The First Amendment protects against government suppression of speech, but not private responses to the exercise of free speech and expression. And the Mall of America is considered private property, despite receiving hundreds of millions in public subsidies since it was built, including an additional $250 million approved last year.
For decades, courts have struggled with how to protect free speech in public forums that have grown increasingly privatized.
Mall “Born of a Union with Government,” but Not a Public Space
In many communities, town squares and downtown business districts have largely been replaced by privately-owned shopping malls, particularly in suburban areas. In Bloomington, Minnesota, for example, there is no public space that offers the same level of visibility as a protest at the Mall of America—which is why protesters chose the location on December 20.

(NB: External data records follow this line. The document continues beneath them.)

First-principles data

## CuC3NH4I, neutral nitrogen monovacancy (VN) in a sheet, 40-atom supercell
HISS results
computed largest gap near EF: 1.390 eV
computed electronic gap between occupied and empty levels: 1.089 eV
total spin magnetic moment of the cell: 1 μB
maximum local spin moment: 0.200 μB

## Y3NO3 (R-3m), neutral O vacancy, 28-atom cell
r2SCAN results
computed largest gap near EF: 1.224 eV
computed electronic gap between occupied and empty levels: 1.224 eV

First-principles data

Calculations on Li2ZnTiH8 (P-1) (+3% uniaxial strain along [001], other dimensions held) with PBE0 yield a theoretical direct gap Eg,dir of 3.158 eV.
With GW (G0W0 from PBE), we obtain for Pb2AlNbO6 (lead aluminum niobium oxide) (P4/mmm, #123) a theoretical direct gap Eg,dir of 2.232 eV.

Formula  Symmetry  System  Theory  Remark  Calculated band gap [eV]  measured
ScAlO3  C2/m  -  DFT (PBE)  -  4.03  -
GeBiSbTe4  R3m  biaxial ε_∥ = +1.6%, (0001) plane  DFT (LDA)  -  0.00  unstrained GeBiSbTe4 (trigonal, R-3m): band gap 0.2 eV
Cs2CdPbBr6  Fm-3m  biaxial ε_∥ = -1%, (001) plane  hybrid DFT (HSE06)  -  2.59  -
ordered PbHf0.5Zr0.5O3  P4/mmm  in the unit cell of Ba2HfZrO6  DFT (PBEsol)  -  2.22  -
ordered Ge0.25Sn0.5Si0.25O2  Cmm2  -  DFT (PBEsol)  -  1.43  -
TiWO5  Amm2  under uniaxial strain of +4.5% in the [001] direction  revPBE  -  0.00  -
WNb2VO8  Pmmm  -  DFT (r2SCAN)  -  0.00  -
LaTaN2F2  Cmc21  +1.12% shear, axes [001] and [010]  LAK  -  2.91  -
Pd3P2S8  P-3m1  -  rev-vdW-DF2  -  1.28  band gap 2.12 eV
Li3SbTe4  Pm-3m  -  LAK  -  0.00  -
ordered W0.75Mo0.25S2  Imm2  +4.5% shear, axes [001] and [010]  vdW-DF-cx  doubtful: the k-points may have missed a band edge, or a crossing of bands  0.83  W0.75Mo0.25S2 (alloy, P63/mmc): band gap 2.27 eV (1 layer, 300 K, scanning tunnelling spectroscopy)
Ba2AlTaSe6  P4/mmm  P = 3 GPa  DFT (PBE)  -  0.00  -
Computed values

Task: estimate the HSE06+D3 result for C4H5BrN2O (P-1) (-2% biaxial strain in the (001) plane).
Answer: d_max from C to its first coordination shell 1.471 Å

Task: estimate the MACE-MPA-0 (machine-learned potential) result for BaCaSn2O6 (P4/mmm).
Answer: ΔE_f -2.3 eV/atom

Task: estimate the DFT (r2SCAN) result for triclinic C3H6N10Se3 (No. 1) (at 2 GPa).
Answer: computed smallest valence-to-conduction band gap at the same k-point 0.516 eV

Q: What does N12-SX give for a two-dimensional crystal of PbFI?
A: The electron affinity χ is 3.7 eV.

Q: What does HSE06+D3 give for C14H8Se2 (P21/c) (at 1.5 GPa)?
A: The volume is 11 Å³/atom.
Experimentally, C14H8Se2 (P21/c) at ambient pressure has a volume of 12.07 Å³/atom (298 K, diffraction).

Q: What does HSE12s give for orthorhombic Nb11Mo (No. 71)?
A: The DOS within ~0.4 eV of E_F is 1.052 states/eV per atom.

Task: estimate the r2SCAN+D3(BJ) result for triclinic C2H4FNS (No. 2) (remark: doubtful: two programs disagree under rev-vdW-DF2).
Answer: volume 11 Å³/atom

Q: What does DD-RSH-CAM give for Y3Ga3In2N8 (P2/m)?
A: The computed smallest valence-to-conduction band gap at the same k-point is 2.342 eV.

Computed values

Task: estimate the DFT (r2SCAN) result for K5La4Si4O16F [I-4].
Answer: vibrational frequency with the highest IR intensity 879 cm-1, IR intensity of the most intense mode 3079 km/mol, infrared intensity sum 18899 km/mol and maximum polar LO phonon wavenumber 982 cm-1

Q: What does r2SCAN+rVV10 and r2SCAN give for Zn2SnSe4 [I-4]?
A: The vibrational frequency with the highest IR intensity is 185 cm-1, the IR intensity of the most intense mode is 316 km/mol, the infrared intensity sum is 1152 km/mol and the maximum polar LO phonon wavenumber is 260 cm-1.

Q: What does DFT (r2SCAN) give for LaZn3As3 [Pnma]?
A: The vibrational frequency with the highest IR intensity is 168 cm-1, the IR intensity of the most intense mode is 431 km/mol, the infrared intensity sum is 2537 km/mol and the maximum polar LO phonon wavenumber is 242 cm-1.

Q: What does r2SCAN+rVV10 and r2SCAN give for Ba2ZnSb2 [Ibam]?
A: The vibrational frequency with the highest IR intensity is 138 cm-1, the IR intensity of the most intense mode is 238 km/mol, the infrared intensity sum is 1009 km/mol and the maximum polar LO phonon wavenumber is 166 cm-1.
With DFT-HSE06, we obtain for orthorhombic CuBrCl [Cmc2_1] a highest Cu on-site moment magnitude within atom-centered spheres of 0.60 μB, a highest Br on-site moment magnitude within atom-centered spheres of 0.17 μB and a highest Cl on-site moment magnitude within atom-centered spheres of 0.13 μB.
With DFT-HSE06, we obtain for monoclinic V3SBr4Cl3 [Cm] a highest V on-site moment magnitude within atom-centered spheres of 1.74 μB.
Calculations on LiBiNiF6 [P42nm] with DFT-HSE06 yield a highest Ni on-site moment magnitude within atom-centered spheres of 1.76 μB.
Calculations on K2Co(SeO4)2·2H2O [P-1] with DFT-HSE06 yield a highest Co on-site moment magnitude within atom-centered spheres of 2.65 μB.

Even traditional public spaces like parks are increasingly owned by private entities, most famously in New York’s Zuccotti Park, where Occupy Wall Street was born, and where Occupiers faced eviction after the park’s owners changed the rules.
Mall of America’s status as a public space under the Minnesota state constitution was challenged in the 1990s by anti-fur activists who wanted to protest outside Macy’s. A Minnesota trial court initially found that, thanks to the Mall’s substantial public subsidies, the Mall of America was “born of a union with government” and could only impose reasonable time, place, and manner restrictions on protest.
The Minnesota Supreme Court, though, reversed the lower court in 1998 and declared that the state constitution’s protection of free speech “does not apply to a privately owned shopping center such as the Mall of America, although developed in part with public financing.”
Suburban Malls as Public Spaces?
Initially, however, the U.S. Supreme Court viewed privately-owned suburban shopping malls through the same lens as the public town squares they were replacing.
In 1968, in an opinion authored by Justice Thurgood Marshall, the Court held that suburban shopping malls were serving the same public function as a town square, and therefore should be subject to similar constitutional constraints.
“The shopping center premises are open to the public to the same extent that as the commercial center of a normal town,” Marshall wrote in the case, which involved the Logan Valley Mall in Pennsylvania. “So far as can be determined, the main distinction in practice between use by the public of the Logan Valley Mall and of any other business district … would be that those members of the general public who sought to use the mall premises in a manner contrary to the wishes of the [owners] could be prevented from so doing.”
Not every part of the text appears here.